LETTING THE LIGHT IN.
“Why should I be out of mind because I am out of sight?
I am but waiting for you, for an interval,
somewhere very near,
just round the corner.”
An excerpt from the poem by Henry Scott Holland, “Death is Nothing At All”. This poem was read at my late partner's memorial service. It has been at the forefront of my mind since I began working on this series. When I started thinking about this work I was interested in creating spaces that one could peek into, capturing glimpses but always incapable of seeing the whole of the interior. This body of work is not functional, but like the vases and containers I normally create it does hold something.

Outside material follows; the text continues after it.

Simulation summary

With RPBE, we obtain for the coincidence interface of Mo(110) with N-terminated TiN(111) (matched at 14:13 surface cells, rotated by 0.8°, TiN strained by 0.2% and -2.7%) (remark: not checked against measurements; an idealized interface) a work of cleaving inside the Mo, leaving its interfacial layer attached of 5.08 J/m².

With PBEsol, we obtain for the coincidence interface of Mo(110) with N-terminated wurtzite AlN(000-1) (matched at 6:5 surface cells, rotated by 19.5°, AlN strained by 1.4% and -0.6%) (remark: not checked against measurements; an idealized interface) a work of cleaving inside the Mo, leaving its interfacial layer attached of 5.84 J/m².

With RPBE, we obtain for the coincidence interface of Mo(110) with O-terminated α-quartz SiO2(0001) (matched at 17:6 surface cells, rotated by 4.7°, SiO2 strained by -0.9% and -4.3%) (remark: not checked against measurements; an idealized interface; the partner is strained, as a thick film wouldn't be; the partner has distorted; the bare oxygen-rich face may have a lower form; its electronic or magnetic state is unsure) a work of cleaving inside the Mo, leaving its interfacial layer attached of 5.25 J/m².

Navigating grief is a complex journey. Acknowledgement of the inspiration buried in the back of my heart has been part of this journey. A common theme in all that I make are little vignettes of other places, indistinct and not exact. They are no particular place or building but imaginary vague places that one can get lost in, imagining oneself in another place, and for this work it is the intrigue of spaces that you can almost see but not quite. In my experience, grief has always been this feeling of just barely grasping the essence of something, it is there but not there.
An unexpected addition to this body of work has been the light that comes into these spaces. For me, this has also become an exploration of letting light into darkened corners. I like to think of this as the metaphor for where I am in the moment in relation to the loss. Grief can be such a dark place, but as you move through it we can come to a place where we can find beauty and solace in the memories. The building has become a symbol for how I navigate keeping him close while acknowledging that I have a very different relationship with the loss. There is beauty in the light that only exists with the presence of the shadows and darkened corners.
Started in June 2022. Still actively working on this series.